As you prepare for the 2012-2013 school year, describe how you envision your summer experience impacting your students.
When I consider all that I learned this summer and how I will distill and apply even a portion of that learning, I have a sense of shire excitement and a sense of how will I convince other teachers to participate with me. As a Math Coach I work with all the teachers in our K-5 school. My role is to work with teachers to enhance math instruction. Part of my project can be connected with math but it aligns more with the social studies standards. So I’m trying to balance both.
Before school started I had a meeting with two of my teacher friends. We were meeting to discuss our plans to support teachers in flipping lessons using the Teacher Leadership Grant money from Wake Education Partnership. I didn’t have time to share all that I’d learned about flipping at this particular meeting but I did share all the books I’d purchased over the summer. I found a wonderful resource during my fellowship at the North Carolina Council on Economic Education, Teaching Children Economics Using Children’s Literature. My librarian teacher friend, wrote down all the titles and said that she would love to teach my lessons! My school counselor friend, said that she would also like to use some of the books I shared with the economic principals because she saw the positive character message in the stories as well. I hit a Home Run on the first time out!

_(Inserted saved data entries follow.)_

Computed values

PBEsol+SOC gives NiSnCl$_6$ (No. 148) a maximum local spin moment of 1.401 μ_B and a magnitude of the largest atomic orbital magnetic moment of 0.144 μ_B.
r2SCAN meta-GGA predicts that TaMo2Ni (R-3m) has a mass per unit volume of 11.76 g cm⁻³, an average nearest-neighbour interatomic distance of 2.669 angstrom, an a-axis lattice constant of 2.747 angstrom, a unit-cell edge length c of 27.97 angstrom and a mean Ta-site bond distance (CN = 12) of 2.874 angstrom.
HSE06+D3 predicts that Se$_3$S (No. 1) has a theoretical bandgap energy of 2.32 eV.
MACE-MPA-0 (machine-learned potential) predicts that YIn2AlN4 (I4/mmm) has a Hill shear modulus of 93.98 GPa, a Hill Young's modulus E$_H$ of 239.0 GPa, a C$_{11}$ of 253.1 GPa, a C$_{12}$ of 110.7 GPa, a C$_{13}$ of 133.1 GPa and a C$_{33}$ of 331.4 GPa.
HSE06+BSE predicts that Ne (No. 225) has an electron–hole binding energy of the lowest direct excitonic state of 3.974 eV, an energy of the lowest optically active exciton of 10.68 eV and a refractive index at λ = 589 nm from the Bethe–Salpeter equation of 1.160. In the lab, Ne (Fm-3m) shows an exciton binding of 4.22 eV (by optical transmission, on a film).
HSE06 hybrid DFT predicts that NaAlSiS$_4$ (No. 82) has an enthalpy of formation of -1.07 eV/atom.
PET-OMat-S (machine-learned potential) gives TiVCr$_2$N$_4$ (No. 25) a lowest Γ-point phonon frequency excluding acoustic modes (imaginary reported as negative) of -161.4 1/cm.
DD-r2SCANH gives CTe$_2$ (No. 136) a theoretical minimum direct band gap of 2.981 eV.
DFT (PBEsol) predicts that Hf6NiGa2 (P-62m) has an enthalpy of formation of -0.41 eV/atom.
r2SCAN meta-GGA predicts that Fe$_4$Co$_3$Pt$_2$ (No. 44) has a net magnetization of 2.01 Bohr magnetons per atom.
DFT (PBEsol) predicts that Ta$_3$W$_6$Mo$_2$ (No. 12) (remark: without LO-TO splitting) has a highest phonon wavenumber at q = 0 (without LO–TO splitting) of 239 1/cm.
r2SCAN meta-GGA gives Ni5LiP (P4/mmm) (+1.5% uniaxial strain along [110]) an a-axis lattice constant of 3.563 angstrom, a unit-cell edge length c of 6.134 angstrom, a mass per unit volume of 7.067 g cm⁻³, an average nearest-neighbour interatomic distance of 2.293 angstrom, a shortest Ni–neighbor distance in the first coordination shell of 2.210 angstrom and a d$_{max}$ from Ni to its first coordination shell of 2.538 angstrom.
r2SCAN meta-GGA predicts that Ti3Cr2C2N3 (R3m) has a near-Fermi-level density of states (DOS, window half-width ≈ 0.2 eV) of 0.347 states/eV per atom, a spin polarisation in the vicinity of the Fermi level of 23.48 % and a maximum local spin moment of 2.663 μ_B.
MACE-MPA-0 (machine-learned potential) gives Ti$_2$TaMo$_5$ (No. 131) a Hill shear modulus of 60.49 GPa, a Hill Young's modulus E$_H$ of 165.8 GPa, a maximum phonon frequency at Γ (simulation cell) of 251.5 1/cm, an E − E(I4/mmm ordering) of 1.058 meV atom⁻¹, a VRH Poisson's ratio of 0.370 and an isotropic aggregate V$_P$ of 5.494 km s⁻¹.
HSE06 hybrid DFT gives rock-salt ZrS (No. 225) a volume per atom of 17.4 A^3/atom. In the lab, ZrS (P4/nmm) shows a volume of 19.88 Å³/atom (diffraction).
SevenNet-0 (machine-learned potential) predicts that Cd$_5$HgO$_6$ (No. 12) ((001) biaxial strain, ε = -0.8%) has a volume per atom of 13.8 A^3/atom.
MACE-MPA-0 (machine-learned potential) gives SrCaPd$_2$O$_6$ (No. 38) (-2.4% uniaxial strain parallel to [010]) a total energy per atom referenced to zero strain of 4.693 meV atom⁻¹ and a stress along the uniaxial loading direction (positive for tension) of -5.156 GPa.
rMS-RPBEl predicts that ZnCd$_3$Te$_4$ (No. 221) has an enthalpy of formation of -0.20 eV/atom.
r2SCAN-L gives Cr2InTaO6 (R3) a near-Fermi-level density of states (DOS, window half-width ≈ 0.2 eV) of 0.343 states/eV per atom, a spin polarisation in the vicinity of the Fermi level of 92.60 % and a maximum local spin moment of 3.805 μ_B.
DFT (PBEsol) predicts that Zn$_7$CuO$_8$ (No. 123) ((110) biaxial strain, ε = +1%) has a net magnetization of 0.03 Bohr magnetons per atom.
DFT (PBEsol) gives SrCd5Bi4 (P-3m1) (+1% uniaxial strain along [11-20]) a volume per atom of 30.0 A^3/atom.
r2SCAN meta-GGA predicts that MgLa$_3$Ru (No. 221) ((001) biaxial strain, ε = -0.5%) has a theoretical bandgap energy of 0.00 eV.
SevenNet-l3i5 (machine-learned potential) gives Co$_5$B$_2$ (No. 15) a volume per atom of 9.2 A^3/atom.
r2SCAN-L predicts that AgScSiSe$_4$ (No. 82) has a m$_e$* of 0.85 m_e.
DFT-LDA predicts that layered hexagonal MgMoN$_2$ (+1% uniaxial strain parallel to [11$\bar{2}$0]) has a m$_e$* of 0.58 m_e.
rev-vdW-DF2 predicts that Sc$_2$CI$_2$ (No. 164) ((0001) biaxial strain, ε = -1.5%) has a volume per atom of 22.4 A^3/atom.
DFT (PBEsol) predicts that Co$_2$Pt$_2$PdNi (No. 99) ((001) biaxial strain, ε = +1.5%) has a net magnetization of 0.93 Bohr magnetons per atom.
rVV10 predicts that C$_8$H$_4$N$_2$O$_2$ (No. 14) has a directionally averaged hole effective mass (harmonic mean) of 2.370 m_e.
MACE-MPA-0 (machine-learned potential) gives Zr$_2$AgAuCd$_4$ (No. 38) (remark: without LO-TO splitting) a highest phonon wavenumber at q = 0 (without LO–TO splitting) of 167 1/cm.
DFT (PBEsol) predicts that NdZnPO (No. 166) has a volume per atom of 16.7 A^3/atom.
DFT (PBEsol) predicts that Mg2Cr2O7 (C2/m) (spins parallel) has a maximum local spin moment of 0.946 μ_B.
PET-OMat-S (machine-learned potential) gives MgCd2Te3 (Cc) an enthalpy of formation of -0.60 eV/atom.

I guess I’ve learned from that positive experience that if I take the time to appeal to the content of the individual teachers that I work with rather than pushing my own agenda they will see the value and make it their own because it’s great material and I won’t have the be the “sales woman” for my fellowship lessons.
Here’s to a wonderful, hopeful, impactful year of balancing math instruction, flipping classroom lessons, and integrating my Kenan Fellowship project into the curriculum with accepting, excited teachers! I’m confident this will be successful!